Wednesday, September 19, 2007

"We must seize the torch from their hands"

We are upholding the great principles which our fathers bequeathed to us; and if we should succeed, and become, as we shall, the dominant nation of this continent, we shall perpetuate and diffuse the very liberty for which Washington bled, and which the heroes of the Revolution achieved. We are not revolutionists; we are resisting revolution. We are upholding the true doctrines of the Federal Constitution. We are conservative. Our success is the triumph of all that has been considered established in the past. We can never become aggressive; we may absorb, but we can never invade for conquest any neighboring State. The peace of the world is secured if our arms prevail. We shall have a Government that acknowledges God, that reverences right, and that makes law supreme. We are therefore fighting, not for ourselves alone, but, when the struggle is rightly understood, for the salvation of this whole continent. It is a noble cause in which we are engaged ... The glorious inheritance which our fathers left us we must never betray.

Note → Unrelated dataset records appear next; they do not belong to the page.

Zn 10.699 2.138 9.12
Zn 6.412 2.16 9.131
Zn 10.709 6.516 9.124
Te 8.567 -6.494 10.641
Te 8.564 -2.156 10.64
Te 12.883 -2.156 10.583
Te 8.564 2.155 10.641
Te 12.882 2.156 10.582
Te 8.567 6.492 10.641
Te 4.275 -2.157 10.68
Te 4.275 2.155 10.681
Zn 17.197 -0.001 12.046
Zn 8.579 -4.326 12.142
Zn 12.889 -4.324 12.091
Zn 8.573 -0.001 12.142
Zn 12.887 0 12.094
Zn 8.58 4.325 12.142
Zn 12.889 4.323 12.091
Zn 4.275 -0.001 12.194
Te 10.75 -4.327 13.637
Te 10.745 -0.002 13.626
Te 15.064 -0.001 13.578
Te 10.75 4.321 13.638
Te 6.444 -4.325 13.687
Te 2.129 -0.002 13.725
Te 6.447 -0.001 13.679
Te 6.444 4.321 13.687
Zn 10.755 -2.156 15.138
Zn 10.754 2.152 15.139
Zn 6.468 -6.493 15.183
Zn 2.136 -2.154 15.24
Zn 6.472 -2.156 15.182
Zn 2.136 2.15 15.241
Zn 6.472 2.153 15.183
Zn 6.468 6.49 15.183
Te 12.943 -2.14 16.608
Te 12.943 2.138 16.608
Te 8.626 -6.496 16.699
Te 8.628 -2.158 16.701
Te 4.326 -2.134 16.705
Te 4.326 2.132 16.705
Te 8.627 2.153 16.702
Te 8.627 6.493 16.698
Zn 4.349 -4.317 18.139
Zn 12.962 -0.001 18.142
Zn 4.348 4.315 18.139
Zn 8.638 -4.329 18.187
Zn 4.335 -0.001 18.248
Zn 8.62 -0.003 18.218
Zn 8.637 4.325 18.186
Zn 0.009 -0.002 18.321
Te 10.867 -4.348 19.608
Te 10.867 4.344 19.606
Te 6.464 -4.33 19.684
Te 10.823 -0.002 19.69
Te 15.111 -0.001 19.675
Te 6.464 4.328 19.684
Te 2.204 -0.002 19.806
Te 6.488 -0.001 19.787
Zn 10.95 -2.211 21.103
Zn 10.951 2.209 21.102
Zn 6.512 -6.448 21.225
Zn 6.51 -2.216 21.222
Zn 6.511 2.213 21.221
Zn 6.512 6.446 21.224
Zn 2.306 -2.191 21.261
Zn 2.306 2.187 21.262
Te 8.73 -6.321 22.618
Te 8.764 -2.392 22.569
Te 8.764 2.391 22.569
Te 8.731 6.319 22.617
Te 13.013 -2.191 22.745
Te 13.014 2.19 22.746
Te 4.406 -2.169 22.879
Te 4.407 2.166 22.879
Pb 8.02 0 24.182
Zn 12.828 -0.001 24.17
Zn 8.629 -4.34 24.334
Zn 4.157 -0.001 24.345
Zn 8.63 4.339 24.334
Zn 4.308 -4.324 24.417
Zn 4.309 4.321 24.417

Relaxed crystal structures

Zr2BiSb3 (P21/m), relaxed in r2SCAN:
{"group": "P2_1/m", "cell": {"a": 7.55, "b": 4.069, "c": 9.712, "beta": 89.73}, "sites": [["Zr", "2e", 0.2503, 0.25, 0.3358], ["Zr", "2e", 0.7338, 0.25, 0.1572], ["Bi", "2e", 0.0656, 0.25, 0.6499], ["Sb", "2e", 0.567, 0.25, 0.8545], ["Sb", "2e", 0.1294, 0.25, 0.0459], ["Sb", "2e", 0.6304, 0.25, 0.4551]]}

The hopes with which they died, and which buoyed their spirits in the last conflict, of making their country a blessing to the world, we must not permit to be unrealized. We must seize the torch from their hands, and transmit it with increasing brightness to distant generations.

From "Our Danger and Our Duty," a tract written in 1862 by Rev. James Henley Thornwell and distributed to the people and the armed forces of the Confederate States.